0

Since our system has now switched to UTF-8 I have to replace all existing Unicode_escapes with the corresponding UTF-8 chars. Unfortunately my code does not work and I don't know why

I feed the method with a string e.g.
ui.activityFeed.currentActivities=Aktuelle Aktivit\u00e4ten

and expect this as the return that comes back:
ui.activityFeed.currentActivities=Aktuelle Aktivitäten

  private static String replaceUmlaute(String line) {
    System.out.println(line);
    final ByteBuffer buffer = StandardCharsets.UTF_8.encode(line);
    final String utf8EncodedString = StandardCharsets.UTF_8.decode(buffer).toString();
    System.out.println(utf8EncodedString);
    return utf8EncodedString;
  }

Result:
ui.activityFeed.currentActivities=Aktuelle Aktivit\u00e4ten
ui.activityFeed.currentActivities=Aktuelle Aktivit\u00e4ten

I already tried the replace method but that didn't work either Thanks for your help

Pascal
  • 23
  • 7
  • Maybe this https://stackoverflow.com/a/24046962/6809437 helps because it looks like that you have property files. – FaltFe Sep 07 '20 at 06:08
  • Thank you very much.
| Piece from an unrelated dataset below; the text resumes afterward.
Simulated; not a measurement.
{"formula": "Ca5Al5Bi", "space_group": "P-6m2", "property": "Bader charges", "method": {"name": "r²SCAN, with Bader's analysis of the density", "program": "our DFT code", "known_error": "In our tests on over 100 crystals, our DFT code's and VASP's mean charges of an element differed by 0.01 e in the median, and by about 0.3 e at most, in perchlorates, where our DFT code's match a calculation with all the electrons."}, "notes": ["Sites are numbered by element in the order of the structure's list, and are given only where an element's atoms differ by 0.05 e or more.", "A Bader charge is not an oxidation state: in a salt it's usually smaller, and in an alloy it also counts how the atoms share the space.", "Our own script averages the atoms' charges, and gives any maximum of the density on a bond between two like atoms of a non-metal or metalloid to those atoms.", "Electrons between the atoms, as in an electride, count as an atom's unless the density has a maximum there.", "The values leave out spin–orbit coupling."], "values": {"mean_charges_e": {"Ca": 1.29, "Al": -0.88, "Bi": -2.06}, "charges_of_unlike_sites_e": {"Al1": -1.31, "Al2": -0.58}, "mean_basin_volumes_Å3": {"Ca": 16.3, "Al": 28.0, "Bi": 60.4}}, "structure": {"cell": {"a": 5.588, "c": 10.434}, "sites": [["Ca", "1a", 0, 0, 0], ["Ca", "2h", "1/3", "2/3", 0.3295], ["Ca", "2i", "2/3", "1/3", 0.2072], ["Al", "2g", 0, 0, 0.296], ["Al", "3k", 0.8286, 0.1714, 0.5], ["Bi", "1c", "1/3", "2/3", 0]], "relaxed_in": "r²SCAN", "starting_structure": "a calculated one, made by putting other elements into a structure from the Materials Project or the Crystallography Open Database and relaxing it with the learned potential PET-OMat"}, "ground_state": {"method": "r²SCAN", "program": "our DFT code", "energy_above_hull_meV_per_atom": 29, "magnetic_order": "none"}, "run_times": {"this_property": ["Our DFT code, r²SCAN single point with Bader charges (11 atoms, 405 k-points): 31 s on 4 vCPUs (AMD EPYC)."]}}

That solved my problem. – Pascal Sep 07 '20 at 06:16
  • "I have to replace all existing Unicode_escapes with the corresponding UTF-8 chars": no, this is not necessary. Conceptually a string in Java does not have an encoding it is just a sequence of characters. Encoding becomes only relevant when converting to or from bytes. – Henry Sep 07 '20 at 06:44
  • 1
    With property files, there's a hazard if you go that road, replacing unicode escapes with unicode characters. Make absolutely sure that the property files are always read with the `load(Reader reader)` method (and a Reader based on UTF-8), and never with `load(InputStream inStream)`. The latter, older one assumes ISO-8859-1 encoding for the files and will produce nonsense from UTF-8 files. So, I'd recommend to keep the unicode escapes and stay within the ASCII character set. That will work with both `load()` variants. – Ralf Kleberhoff Sep 07 '20 at 08:28
  • Actually the job was assigned to me so I have no choice but to exchange the Escapes ^^. Anyway, it works now - halfway... The escapes in the rukish files do not get converted correctly. E.g. \u015E does not become Ş but ? Do you have an idea why? – Pascal Sep 08 '20 at 05:50

1 Answers1

0

That was my solution:

  private static String replaceUmlaute(String line) throws IOException {
    final Properties p = new Properties();
    p.load(new StringReader("key=" + line));
    return p.getProperty("key");
  }
Pascal
  • 23
  • 7